Hi, how's it going? My name's Ryan. I am a second-year graduate student at UMass Boston. I am in the English MA program as well as the teaching licensure program. I have taken several teaching focused classes including teaching of literature, teaching of composition, and seminar for tutors; all of which provided great insight into cutting-edge pedagogical methods. In addition to my studies, I am also a teaching assistant.
Vis--vis my credentials: I have an Associates Degree in Liberal Arts- English from Quincy Community College and a Bachelor of Arts in English- Literature from Western New England University. I also have quite a bit of experience working in academic settings. These include two internships and a current position as a professional tutor for the Writing Proficiency Office at UMass.
As long as I can remember, I have always had a passion for reading and writing. These days I typically enjoy "classic" literature over anything else especially Victorian literature. In addition to my love of books, I have always really enjoyed sharing what I know with other people. That is part of the reason I enjoy tutoring so much. I believe that tutoring should be a fun and engaging experience for both the tutor and tutee. The tutor's role should be to present the student with new concepts and ideas; not to dictate the information onto the student. The tutor is more akin to a guide, whose job is to assist individual students in their own unique journeys.
If you have any additional questions or concerns, please feel free to contact me. look forward to working with you as we explore the exciting world of literature and the English language arts together.
Education & Certification
Undergraduate Degree: Western New England University - Current Undergrad, English- Literature
GRE Verbal: 149
My interests include reading and writing (of course), trying to figure out the mysterious of the universe, long walks especially at night (usually the two coincide), helping others, meeting new people, having good conversation, learning new things, and spending time with people I care about
Q & A
How can you help a student become an independent learner?
I feel the best way for a student to become an independent learner is by finding enjoyment in whatever they are learning. It's typically the teacher's job to introduce material to students in an interesting and engaging way that will make the student want to continue what they are learning on their own.
How would you help a student get excited/engaged with a subject that they are struggling in?
Typically I've found that if a student can find a personal connection to whatever the subject is, then they will naturally do better at it. A great way to make this connection is by using music.
If a student has difficulty learning a skill or concept, what would you do?

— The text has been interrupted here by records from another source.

crystal  space group  system  theory  remark  result
Te5Se3  Pm-3m  -  DFT (LDA)  -  electronic DOS in a window of about ±0.4 eV centered on the Fermi energy 0.555 states/eV per atom
fcc aluminum  -  substitutional In (In_Al), doped with 6.25% indium  rev-vdW-DF2  -  electronic DOS in a window of about ±0.4 eV centered on the Fermi energy 0.400 states/eV per atom
trigonal Pd-Au-Al compound Pd5AuAl9  P31m  intermediate pair configuration  MS2  -  electronic DOS in a window of about ±0.4 eV centered on the Fermi energy 0.221 states/eV per atom
tetragonal HfNi4As2 (hafnium nickel arsenide)  P4_2/mnm  neutral Hf-on-Ni antisite defect (Hf_Ni), 28-atom supercell  DFT (r2SCAN)  -  electronic DOS in a window of about ±0.4 eV centered on the Fermi energy 0.599 states/eV per atom
hexagonal NbWAlC (niobium tungsten aluminum carbide)  P6_3mc  -  DFT-PBEsol  -  electronic DOS in a window of about ±0.4 eV centered on the Fermi energy 0.436 states/eV per atom
A15 vanadium-gallium  Pm-3n  Hg on the Ga site (Hg_Ga), doped with 25% mercury  DFT-PBE  -  electronic DOS in a window of about ±0.4 eV centered on the Fermi energy 1.323 states/eV per atom; maximum local spin moment 0.000 Bohr magnetons
SnGe9  Cm  -  DFT (r2SCAN)  -  electronic DOS in a window of about ±0.4 eV centered on the Fermi energy 0.036 states/eV per atom
PdCoO2 delafossite  -  Cu on the Pd site (Cu_Pd), doped with 25% copper  LAK  -  electronic DOS in a window of about ±0.4 eV centered on the Fermi energy 0.185 states/eV per atom
α-nickel monosulfide (11-20) surface  P6_3/mmc  5.1-Å-thick slab  DFT (r2SCAN)  -  electronic DOS in a window of about ±0.4 eV centered on the Fermi energy 0.716 states/eV per atom
monoclinic Ti5Nb2N7 (titanium niobium nitride)  C2/m  neutral Ti vacancy defect (Vac_Ti) (site 1 of 3), 42-atom supercell  DFT-PBE  -  electronic DOS in a window of about ±0.4 eV centered on the Fermi energy 0.410 states/eV per atom
hexagonal NbWS2Se2  P-6m2  -  r²SCAN+rVV10  doubtful  electronic DOS in a window of about ±0.4 eV centered on the Fermi energy 0.403 states/eV per atom
rhombohedral tetraindium tritelluride (In4Te3)  R-3m  Pb on the In site (Pb_In) (next to 6 Te), substitution level 1/16  DFT (LDA)  -  electronic DOS in a window of about ±0.4 eV centered on the Fermi energy 0.405 states/eV per atom
orthorhombic SmPtSi3 (samarium platinum silicide)  Fmm2  -  DFT-PBE  doubtful  electronic DOS in a window of about ±0.4 eV centered on the Fermi energy 1.276 states/eV per atom; spin polarization P close to the Fermi level 77.56 %
orthorhombic Co3NiPtCu3Al8  Pmm2  -  SCAN  -  electronic DOS in a window of about ±0.4 eV centered on the Fermi energy 0.303 states/eV per atom; spin polarization P close to the Fermi level -1.25 %; maximum local spin moment 0.841 Bohr magnetons
orthorhombic Au-Tl-Ga compound AuTlGa  Imma  -  DFT-PBEsol  -  electronic DOS in a window of about ±0.4 eV centered on the Fermi energy 0.338 states/eV per atom
orthorhombic YNbB4 (yttrium niobium boride)  Pmmm  neutral Nb vacancy defect (Vac_Nb), 24-atom supercell  DFT (LDA)  -  electronic DOS in a window of about ±0.4 eV centered on the Fermi energy 0.229 states/eV per atom
ThOs₂B₂ (thorium osmium boride)  Fddd, #70  Ba atom occupying a Th lattice site, 1 in 6  r²SCAN+D3(BJ)-ATM  -  electronic DOS in a window of about ±0.4 eV centered on the Fermi energy 0.298 states/eV per atom
hexagonal tantalum mononitride (TaN)  P-62m  -  DFT-PBE  -  electronic DOS in a window of about ±0.4 eV centered on the Fermi energy 0.112 states/eV per atom
trigonal Co-Pt-Ni compound CoPtNi  P3m1  Ir on the Pt site (Ir_Pt), substitution level 1/9  DFT (r2SCAN)  -  electronic DOS in a window of about ±0.4 eV centered on the Fermi energy 0.992 states/eV per atom; spin polarization P close to the Fermi level -66.72 %; net μ_spin per cell 27.13 Bohr magnetons; maximum local spin moment 2.114 Bohr magnetons
monoclinic Pt2Ni2GeSi3  Pm  -  DFT-PBE  -  electronic DOS in a window of about ±0.4 eV centered on the Fermi energy 0.261 states/eV per atom
trigonal PbAlGeH  P3m1  -  DFT-PBEsol  -  electronic DOS in a window of about ±0.4 eV centered on the Fermi energy 0.168 states/eV per atom; Γ-point frequency of the computational cell's topmost phonon branch 1274 cm⁻¹
orthorhombic HfVO4 (hafnium vanadium oxide)  Cmmm  neutral Hf-on-vanadium antisite defect (Hf_V), 24-atom supercell  DFT-PBEsol  -  electronic DOS in a window of about ±0.4 eV centered on the Fermi energy 0.355 states/eV per atom; spin polarization P close to the Fermi level 98.19 %; net μ_spin per cell 3 Bohr magnetons; maximum local spin moment 1.243 Bohr magnetons
Ti3WSi8  C2  Ge substituting for Si (next to 2 Si and 4 Ti), 1 in 24  r²SCAN+SOC  -  electronic DOS in a window of about ±0.4 eV centered on the Fermi energy 0.379 states/eV per atom
moncheite (platinum ditelluride)  -  -  DFT (LDA)  -  electronic DOS in a window of about ±0.4 eV centered on the Fermi energy 0.387 states/eV per atom
cubic Laves phase LuFe2  -  Cu on the Fe site (Cu_Fe), doped with 6.25% copper  DFT-PBE  -  electronic DOS in a window of about ±0.4 eV centered on the Fermi energy 0.926 states/eV per atom; spin polarization P close to the Fermi level -24.07 %; net μ_spin per cell 25.73 Bohr magnetons; maximum local spin moment 2.001 Bohr magnetons
orthorhombic ZrMoS4 (zirconium molybdenum sulfide)  Pmma  neutral S vacancy defect (Vac_S) (next to 1 Mo and 2 Zr), 24-atom supercell  PBE+D3(BJ)  -  electronic DOS in a window of about ±0.4 eV centered on the Fermi energy 0.498 states/eV per atom
cubic perovskite strontium ferrate(IV)  -  La on the Sr site (La_Sr), doped with 14.3% lanthanum  DFT-PBE  -  electronic DOS in a window of about ±0.4 eV centered on the Fermi energy 0.275 states/eV per atom; spin polarization P close to the Fermi level -36.13 %; net μ_spin per cell 23.83 Bohr magnetons; maximum local spin moment 2.830 Bohr magnetons
monoclinic ZrTiSe4 (zirconium titanium selenide)  P2/m  La on the Zr site (La_Zr), 1-in-4 doping, with +2.4% equibiaxial strain parallel to (100)  optB88-vdW  -  electronic DOS in a window of about ±0.4 eV centered on the Fermi energy 0.229 states/eV per atom
orthorhombic NbPdSi (niobium palladium silicide)  Pnma  -  DFT-PBEsol  -  electronic DOS in a window of about ±0.4 eV centered on the Fermi energy 0.568 states/eV per atom
orthorhombic La-Al-Ru compound LaAlRu  Imma  -  PBE+SOC  -  electronic DOS in a window of about ±0.4 eV centered on the Fermi energy 0.737 states/eV per atom
TiNbSi4  F222  Zr substituting for Ti, 1 in 6  DFT-PBE  -  electronic DOS in a window of about ±0.4 eV centered on the Fermi energy 0.267 states/eV per atom
orthorhombic Ti4Ta2MoWSi8  Amm2  -  SCAN  -  electronic DOS in a window of about ±0.4 eV centered on the Fermi energy 0.444 states/eV per atom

Back-track! Often times if a student is having trouble with a skill or concept it is because they missed something while building up to it. Typically concepts are like houses. You have to lay the foundation for the skill before you can build upon it. When a student is having an issue with the concept when you start to build, the best thing to do is deconstruct and see where the student started to falter.
How do you build a student's confidence in a subject?

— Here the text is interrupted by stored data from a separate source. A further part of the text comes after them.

First-principles data

RPBE-D3//r2SCAN+rVV10 predicts that acetylacetone (enol) adsorbed on bare α-Al2O3(0001) (coverage 0.73 per nm², intact) (remark: at best metastable, as a reacted form is lower in r2SCAN+rVV10) has an adsorption energy (negative if bound) of -1.80 eV.
rev-vdW-DF2//r2SCAN+rVV10 predicts that TiF4/hydroxylated m-HfO2(-111), OH density 2.3 nm⁻² terminal and 2.3 nm⁻² bridging (adsorbed without dissociation, 0.76/nm²) (remark: not checked against measurements; distant slab atoms move, so it may depend on the cell's size) has an adsorption energy (negative if bound) of -2.35 eV.
RPBE-D3//r2SCAN+rVV10 predicts that NiCp2 adsorbed on Si(100)-(2×1), with one Cl on each dimer atom (adsorbed without dissociation, 0.85/nm²) (remark: not checked against measurements; the gap nearly closes, so it's sensitive to the cell and method) has an adsorption energy (negative if bound) of -0.53 eV.
HSE06-D3//r2SCAN+rVV10 gives AlMeCl2 adsorbed on bare monoclinic ZrO2(-111) (coverage 0.75 per nm², intact) (remark: not checked against measurements; counts from the monomer, though the vapour can be largely dimers) an adsorption energy (negative if bound) of -3.53 eV.
rev-vdW-DF2//r2SCAN+rVV10 predicts that PEt3 adsorbed on α-cristobalite SiO2(101) with 4.9 single silanols per nm² (coverage 0.61 per nm², intact) (remark: the same calculation in r2SCAN+rVV10 missed its lab check) has an adsorption energy (negative if bound) of -0.81 eV.
rev-vdW-DF2 gives SiCl4 adsorbed on Ru(0001), with a full layer of H in fcc hollows (coverage 0.99 per nm², intact) (remark: not checked against measurements) an adsorption energy (negative if bound) of -0.37 eV.
vdW-DF2 gives HfCl4 on clean Ir(111) (adsorbed without dissociation, 0.98/nm²) (remark: the same calculation in r2SCAN+rVV10 missed its lab check) an adsorption energy (negative if bound) of -0.85 eV.
rev-vdW-DF2 predicts that SiO adsorbed on Al-terminated γ-TiAl(110) (remark: this method missed its lab check; some starts fell apart, so it may be short-lived) has an adsorption energy (negative if bound) of -3.02 eV and a formation energy (against H2O(g), SiH4(g) and H2(g)) of -1.71 eV.
CCSD(T)-corrected RPA+rSE//r2SCAN+rVV10 gives SiMe3Cl adsorbed on β-Si3N4(0001) with 6.0 NH2 and 6.0 NH per nm² (adsorbed without dissociation, 0.67/nm²) (remark: not checked against measurements) an adsorption energy (negative if bound) of -0.38 eV.
ωB97M-V//r2SCAN+rVV10 predicts that thiophene adsorbed on bare monoclinic WO3(001) (coverage 0.92 per nm², intact) (remark: not checked against measurements) has an adsorption energy (negative if bound) of -0.81 eV.
rev-vdW-DF2 gives iPr-dad adsorbed on Si-terminated NiSi2(111) (iPr-dad: 1,4-diisopropyl-1,4-diazabutadiene) (remark: this method missed its lab check) an adsorption energy (negative if bound) of -2.68 eV and a formation energy (against CH4(g), NH3(g) and H2(g)) of 5.61 eV.
optB88-vdW//rev-vdW-DF2 predicts that Si2H6 adsorbed on Mo(110) with an Cl precoverage of 5.3 nm⁻² (cell cross-section 1.12 nm^2) (remark: the same calculation in rev-vdW-DF2 missed its lab check on clean surfaces; an adsorbate has partly split; it may split as it lands) has an adsorption energy (negative if bound) of -2.37 eV.
RPBE//rev-vdW-DF2 predicts that Si3H8 on the Mo/Si-terminated (110) surface of tetragonal MoSi2 (remark: the same calculation in rev-vdW-DF2 missed its lab check; an adsorbate has partly split) has an adsorption energy (negative if bound) of -1.81 eV and a formation energy (against SiH4(g) and H2(g)) of -1.60 eV.
vdW-DF2 gives N2H4 on a distorted clean cubic TaN(100) surface (adsorbed without dissociation, 0.65/nm²) (remark: the same calculation in r2SCAN+rVV10 missed its lab check; the thin slab distorts; the surface is metastable, as it has a lower form) an adsorption energy (negative if bound) of -1.27 eV.
rev-vdW-DF2 gives tmeda adsorbed on Si-terminated CoSi2(111) (tmeda: tetramethylethylenediamine) (remark: this method missed its lab check) an adsorption energy (negative if bound) of -1.64 eV and a formation energy (against CH4(g), NH3(g) and H2(g)) of 4.10 eV.
optB88-vdW//rev-vdW-DF2 predicts that Cu(acac)2 adsorbed on Al-terminated θ-CuAl2(001) precovered with 3.8 CH3 per nm² (1.83 nm² cell, acac: acetylacetonate) (remark: the same calculation in rev-vdW-DF2 missed its lab check on clean surfaces; the surface itself rearranges; it may split as it lands; the search may have missed a lower arrangement of the layer) has an adsorption energy (negative if bound) of -4.83 eV.
optB88-vdW//rev-vdW-DF2 gives CH3C(CH2)CH3 adsorbed on Al/Rh-terminated RhAl(110) (remark: the same calculation in rev-vdW-DF2 missed its lab check) an adsorption energy (negative if bound) of -0.89 eV and a formation energy (against CH4(g) and H2(g)) of 2.38 eV.
RPBE-D3//r2SCAN+rVV10 gives AlCl3 on the clean (11-20) surface of 4H-polytype SiC (adsorbed without dissociation, 0.93/nm²) (remark: the same calculation in r2SCAN+rVV10 missed its lab check; counts from the monomer, though the vapour can be largely dimers) an adsorption energy (negative if bound) of -3.25 eV.
RPBE//rev-vdW-DF2 gives SiBr4* on Si-terminated C54-TiSi2(111) (remark: the same calculation in rev-vdW-DF2 missed its lab check) an adsorption energy (negative if bound) of 0.26 eV and a formation energy (against HBr(g), SiH4(g) and H2(g)) of -2.38 eV.
rev-vdW-DF2//r2SCAN+rVV10 predicts that Mo(CO)6 on H-terminated Si0.5Ge0.5(100)-(2×1), with one H per dimer atom (adsorbed without dissociation, 0.82/nm²) (remark: not checked against measurements; one random arrangement of the alloy) has an adsorption energy (negative if bound) of -0.36 eV.
r2SCAN+rVV10 gives SiMe3(NHSiMe3) adsorbed on bare anatase TiO2(101) (adsorbed without dissociation, 0.52/nm²) (remark: not checked against measurements) an adsorption energy (negative if bound) of -1.10 eV.
optB88-vdW//rev-vdW-DF2 predicts that surface-bound H2 on IrSi (011) in the b < a < c axis setting, Si-terminated (remark: the same calculation in rev-vdW-DF2 missed its lab check) has an adsorption energy (negative if bound) of -0.07 eV.
r2SCAN+rVV10 predicts that SiCl2 on clean Cu(111) (adsorbed without dissociation, 1.14/nm²) (remark: this method missed its lab check; a lower site may have been missed; at best metastable, as a reacted form is lower in r2SCAN+rVV10) has an adsorption energy (negative if bound) of -2.37 eV.
r2SCAN+rVV10 gives B2H6 on clean Ni(111) (adsorbed without dissociation, 1.20/nm²) (remark: this method missed its lab check; at best metastable, as a reacted form is lower in r2SCAN+rVV10) an adsorption energy (negative if bound) of -1.07 eV.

By having confidence in them. If a student knows that their teacher believes in them, it tremendously adds to their confidence level.
How do you evaluate a student's needs?
Typically a student's needs are evinced simply by looking over their writing or listening to them try and explain a story.
What techniques would you use to be sure that a student understands the material?
The best way to know if a student understands the material is by having them apply it to something else. For instance, when helping students with their writing, I'm confident that they have learned a mechanic when they can use it correctly in an example.
How do you adapt your tutoring to the student's needs?
Typically, I am able to pick up on a new student's personality fairly quickly, which allows me to assess what approach I should use. Once in the session, I can usually tell how much help they will need by going over a piece of their writing. I adjust my approach based on that as well.
How do you help students who are struggling with reading comprehension?
Student's who are struggling with reading comprehension are usually having a tough time because they're going too fast. Such as with a new concept, reading is a skill that has to be gradually built up. For this reason, when I have experienced a student who was struggling with reading comprehension, I have suggested that they back-track. This usually consists of having them read less verbose pieces to make sure they understand the basics of reading comprehension.
What strategies have you found to be most successful when you start to work with a student?
Developing an interpersonal connection with students has always been the best strategy. Making sure that each and every student is comfortable and relaxed is so essential. I have worked with professors who have made me feel really uncomfortable, and I can say that those sessions resulted in me learning absolutely nothing. That's why I believe that a strong connection between the teacher and student will result in the most productive and enjoyable sessions.